In the records that follow, locate every line with "telluride" and extract it.
----- DATA IN THIS EXERCISE -----
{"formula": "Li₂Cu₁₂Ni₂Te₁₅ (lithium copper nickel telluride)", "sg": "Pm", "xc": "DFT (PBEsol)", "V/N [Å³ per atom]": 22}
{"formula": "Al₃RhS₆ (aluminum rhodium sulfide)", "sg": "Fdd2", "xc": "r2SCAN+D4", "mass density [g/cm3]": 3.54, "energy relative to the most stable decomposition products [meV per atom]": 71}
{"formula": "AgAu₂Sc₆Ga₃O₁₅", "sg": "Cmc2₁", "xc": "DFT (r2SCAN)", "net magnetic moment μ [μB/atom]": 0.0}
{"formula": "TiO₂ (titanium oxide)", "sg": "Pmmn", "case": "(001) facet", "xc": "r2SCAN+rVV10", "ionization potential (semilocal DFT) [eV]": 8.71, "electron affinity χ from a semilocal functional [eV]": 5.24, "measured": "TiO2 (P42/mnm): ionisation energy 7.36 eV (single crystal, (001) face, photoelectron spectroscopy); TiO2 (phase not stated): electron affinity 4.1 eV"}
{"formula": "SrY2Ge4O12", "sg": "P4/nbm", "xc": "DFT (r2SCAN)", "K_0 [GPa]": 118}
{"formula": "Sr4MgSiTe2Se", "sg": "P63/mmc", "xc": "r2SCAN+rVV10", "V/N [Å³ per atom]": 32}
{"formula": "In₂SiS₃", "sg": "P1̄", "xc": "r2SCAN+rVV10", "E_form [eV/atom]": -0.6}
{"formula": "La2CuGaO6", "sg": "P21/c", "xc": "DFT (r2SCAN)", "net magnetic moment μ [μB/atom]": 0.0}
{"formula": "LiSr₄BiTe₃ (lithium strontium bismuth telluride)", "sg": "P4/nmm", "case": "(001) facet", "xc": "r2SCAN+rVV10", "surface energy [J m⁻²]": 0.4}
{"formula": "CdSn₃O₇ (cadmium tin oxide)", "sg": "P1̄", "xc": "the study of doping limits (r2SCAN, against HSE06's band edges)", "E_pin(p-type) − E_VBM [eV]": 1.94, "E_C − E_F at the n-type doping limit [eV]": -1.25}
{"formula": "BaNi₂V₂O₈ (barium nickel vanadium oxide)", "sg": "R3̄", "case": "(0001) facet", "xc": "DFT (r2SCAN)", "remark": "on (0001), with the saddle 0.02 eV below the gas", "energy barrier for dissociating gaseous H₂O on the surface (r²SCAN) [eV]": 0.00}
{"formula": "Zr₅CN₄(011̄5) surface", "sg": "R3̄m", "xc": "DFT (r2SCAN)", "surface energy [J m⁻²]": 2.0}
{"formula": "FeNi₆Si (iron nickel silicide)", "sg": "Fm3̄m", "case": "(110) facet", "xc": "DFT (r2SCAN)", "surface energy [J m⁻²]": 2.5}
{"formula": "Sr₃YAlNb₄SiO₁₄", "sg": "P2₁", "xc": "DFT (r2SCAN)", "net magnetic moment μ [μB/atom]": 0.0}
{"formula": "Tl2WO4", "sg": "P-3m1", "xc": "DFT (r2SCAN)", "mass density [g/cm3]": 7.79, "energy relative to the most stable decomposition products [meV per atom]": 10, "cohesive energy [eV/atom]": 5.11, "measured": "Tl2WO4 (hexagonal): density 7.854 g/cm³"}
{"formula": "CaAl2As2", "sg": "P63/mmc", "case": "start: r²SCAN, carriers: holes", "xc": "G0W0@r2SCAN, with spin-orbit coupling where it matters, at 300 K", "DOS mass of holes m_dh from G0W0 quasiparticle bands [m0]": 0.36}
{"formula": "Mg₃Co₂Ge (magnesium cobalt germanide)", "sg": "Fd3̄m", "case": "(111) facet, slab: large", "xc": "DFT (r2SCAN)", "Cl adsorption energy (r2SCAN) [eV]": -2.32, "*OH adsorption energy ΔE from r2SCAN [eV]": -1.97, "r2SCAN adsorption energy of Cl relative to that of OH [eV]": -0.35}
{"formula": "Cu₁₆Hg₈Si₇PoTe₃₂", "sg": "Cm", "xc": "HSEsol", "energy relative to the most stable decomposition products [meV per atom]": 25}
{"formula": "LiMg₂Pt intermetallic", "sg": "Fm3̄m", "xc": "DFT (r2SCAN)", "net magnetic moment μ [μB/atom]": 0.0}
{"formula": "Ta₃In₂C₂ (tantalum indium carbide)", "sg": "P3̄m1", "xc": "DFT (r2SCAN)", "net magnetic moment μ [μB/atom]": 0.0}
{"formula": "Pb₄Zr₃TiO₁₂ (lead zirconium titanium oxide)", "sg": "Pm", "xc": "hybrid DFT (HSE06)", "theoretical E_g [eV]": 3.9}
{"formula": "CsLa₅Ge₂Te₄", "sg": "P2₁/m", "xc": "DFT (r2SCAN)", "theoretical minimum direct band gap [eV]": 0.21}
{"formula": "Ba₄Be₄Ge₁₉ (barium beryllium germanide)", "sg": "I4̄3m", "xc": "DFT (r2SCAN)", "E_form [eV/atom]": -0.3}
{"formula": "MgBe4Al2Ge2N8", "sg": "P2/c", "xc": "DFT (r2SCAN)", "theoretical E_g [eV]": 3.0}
-----
* [ANSWER BOX]:
{"formula": "Li₂Cu₁₂Ni₂Te₁₅ (lithium copper nickel telluride)", "sg": "Pm", "xc": "DFT (PBEsol)", "V/N [Å³ per atom]": 22}
{"formula": "LiSr₄BiTe₃ (lithium strontium bismuth telluride)", "sg": "P4/nmm", "case": "(001) facet", "xc": "r2SCAN+rVV10", "surface energy [J m⁻²]": 0.4}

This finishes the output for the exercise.